Yesterday I cammed with a friend of mine in the USA, and he developed strong feelings for me, but I did not build as strong feelings, and he told me today that he loves me and asked me out and I told him I did not have as strong feelings as he did, and now he feels used (caming went both ways) and I feel like a twaty jerk. Any advice?
You didn't do anything wrong. It's a misunderstanding; if he can't deal with it, you might have to just cut him off.
Hi there! Maybe give him a few days to come around to the fact that you don't feel the same way about him as he does about you. Maybe in a few days send him a message and indicate to him that you would be willing (if that's the case) to be his friend and continue the friendship.

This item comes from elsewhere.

Simulation summary

1. YFe4Sb12 (Im-3): r²SCAN Y 4d contribution to N(EF) in states per eV per Y atom 0.36, Fe 3d contribution to N(EF) in states per eV per Fe atom 0.43, Sb 5s contribution to N(EF) in states per eV per Sb atom 0.016, Sb 5p contribution to N(EF) in states per eV per Sb atom 0.10
2. Cu1 O6 Pd2 Pt1 (#65): r²SCAN+U Cu 3d contribution to N(EF) in states per eV per Cu atom 0.25, Pd 4d contribution to N(EF) in states per eV per Pd atom 0.12, Pt 5d contribution to N(EF) in states per eV per Pt atom 0.56, O 2p contribution to N(EF) in states per eV per O atom 0.053
3. La1 Pd5 Sc1 Si2 (#123): r²SCAN La 5d contribution to N(EF) in states per eV per La atom 0.20, La 4f contribution to N(EF) in states per eV per La atom 0.034, Sc 3d contribution to N(EF) in states per eV per Sc atom 0.81, Pd 4d contribution to N(EF) in states per eV per Pd atom 0.16, Si 3p contribution to N(EF) in states per eV per Si atom 0.36
4. Al4 Co2 Ir1 Ni1 (#166): r²SCAN Co 3d contribution to N(EF) in states per eV per Co atom 0.25, Ni 3d contribution to N(EF) in states per eV per Ni atom 0.21, Ir 5d contribution to N(EF) in states per eV per Ir atom 0.18, Al 3p contribution to N(EF) in states per eV per Al atom 0.12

A lot depends on what was discussed and so forth leading up to and while you were camming. I don't think you have any obligation in any case, but if you're going to do that sort of thing with someone, it probably makes sense to ask them if they have any expectations and so forth... I can see how it could be something that carries no meaning for some people, and carries a lot of meaning for others. Also, I'll offer my unsolicited reminder about camming: Since it sounds pretty clear that you are describing explicit sexual camming... keep in mind that a lot of people keep videos of the camming they do with friends, and your private camming videos can end up on the 'net, or even on various paysites, without your knowledge or permission. I've known a bunch of people this has happened to, and it is nearly impossible to remove all copies of the videos once the cat is out of the bag. Frequently the videos get distributed by an angry ex, or a vindictive "friend"... so just because someone swears their love and allegiance to you this week doesn't mean they won't be distributing your cam video next week. So I suggest that, before deciding to cam with someone, no matter what the person says, assume that your cam video might end up publicly viewable on the web, and proceed accordingly. You might think it's sorta cool to have your dangly bits all over the net now, but you might not feel that way in 5 or 10 years
I would not to that as I have know him for along time and we were chatting casculty before hand and his mum would kill him if she found him out to be gay. Also he is complete useless using computers and was more worried about him getting caught(I had to tell him how to wipe the history).
>>>To late for that, I removed him from my life completely but he knows were to find me if he wants me. Given this, you SHOULD feel like a twat-y jerk. It's pretty easy to feel you're holding to the belief that "sex is just sex". That it'll be like any other activity - you can do it or not do it, and it won't change anything. And that can hold true for some people, but it's vital to remember that it won't hold true for everybody. No matter how much you might think you (or somebody else) can keep it as "just sex", there's simply no guarantee that that will be the case. So anytime sex enters the picture between two people, everything needs to be put on the table. Nobody should get to the other side "thinking it meant this, when it actually meant that". If you expect this to be "just sex", it's important for you to make that clear. If you expect this to be "something special" instead, again, it's best to make that clear, as well. And, as said above, things happen. You (or he) might have meant it to be "just sex", but feelings popped up when they weren't expected to. When that happens, again, full disclosure is best. "I'm afraid I've started getting feelings that probably aren't returned." "Yeah, they aren't. I'm sorry about that. Perhaps we should take a break from each other for awhile?" And stop the camming (obviously), even after he gets to the other side. Lex
You could have at least ask him not to rush it. Or pull the long distance relationships don't work crap. Much better than being so direct.
Doesn't matter if you did it once. You introduced sex into a relationship where it was previously absent, and that often changes the relationship in unforeseen ways. Even if you both agree "it'll be just like it was before", that doesn't mean it necessarily will be. Don't be so quick to shut him out just because he's feeling things for you now - that's a not-unexpected side effect of what you did. Just let him know that those feelings aren't returned (and won't be), and suggest you take a break from each other for awhile to help him get over it. Lex
I'm not sure what you mean by "removed him completely from my life," but that sounds pretty aggressive. It's not unnatural for him to develop feelings for you... just as any of us believe that it's not unnatural for us to be gay. It's not something you should hold against him. In a way you should be flattered because he felt that your relationship (as friends) was open enough that he felt comfortable to tell you how he felt.